Catherine Sandoval | |
---|---|
Born | East Los Angeles, California, USA |
Other names | Catherine Janet Kissee-Sandoval Catherine J.K. Sandoval Cathy Kissee-Sandoval |
Education | Law degree, Master of Letters |
Alma mater |
Yale University, Oxford University, Stanford Law School |
Occupation | Commissioner, law professor |
Employer |
Santa Clara University School of Law, California Public Utilities Commission |
Catherine J.K. Sandoval is the first Hispanic commissioner of the California Public Utilities Commission. Sandoval is a professor at Santa Clara University School of Law. In 1984, she was the first Latina Rhodes scholar.
Sandoval was born in Los Angeles, California, to Vernon Kissee, a court reporter from Missouri, and Helen Sandoval; a woman born and raised in Arizona. Her maternal grandfather was born in Guanajuato, Mexico. Along with an older and a younger sister, Sandoval was brought up in Boyle Heights, Los Angeles.
In a Los Angeles Times opinion article, she recalled in 1991 that her elementary school, Dacotah Street School (now Christopher Dena Elementary School), was 95% Hispanic and that:
While I was in the first grade, the principal somehow determined that all the students were mentally retarded. Working with other parents, my mother and father fought the label and got the state to test us. The tests revealed that few, if any, of us were "retarded" and some were gifted. I shudder to think about how things would have turned out if our parents had not fought that "retarded" label.
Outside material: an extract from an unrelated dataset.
ordered RbKCdSn<sub>0.5</sub>Si<sub>0.5</sub> [Amm2, No. 38] by r²SCAN0 (remark: doubtful: it includes the strain energy of another functional's geometry) => energy of mixing ΔE<sub>mix</sub> (reference states: RbKCdSn and RbKCdSi, both in space group Amm2) 0.602 meV atom⁻¹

Sandoval's family moved a few miles eastward to Montebello, where she attended Eastmont Intermediate School and Schurr High School.
Sandoval entered Yale University in 1978. She served on the Minority Admissions Advisory Committee where she noted that about 35% of the Hispanic students at Yale dropped out, compared to only 5% of the total student population. In 1984 she graduated magna cum laude with a bachelor of arts degree in Latin American Studies. Encouraged by her teachers and a Rhodes scholar, she applied for and received a Rhodes scholarship—the first female Latin-American recipient. Sandoval entered Oxford University in October 1984 on her scholarship and studied global politics, forming a thesis regarding U.S. and Western European policy toward Nicaragua and El Salvador. In 1983-84, she studied the record of Latinos enrolled in Ivy League schools. At Oxford, she rowed on the crew team and she lettered in varsity basketball. In 1987, she left Oxford for Stanford Law School. There, she served on the Stanford Law Review and the Stanford Journal of International Law. Sandoval co-chaired the Stanford Latino Law Students Association. In 1990 after three years at Stanford, she completed the thesis work she had started as a Rhodes scholar, and was awarded a Master of Letters in Politics from Oxford. The same year, she earned a law degree from Stanford Law School.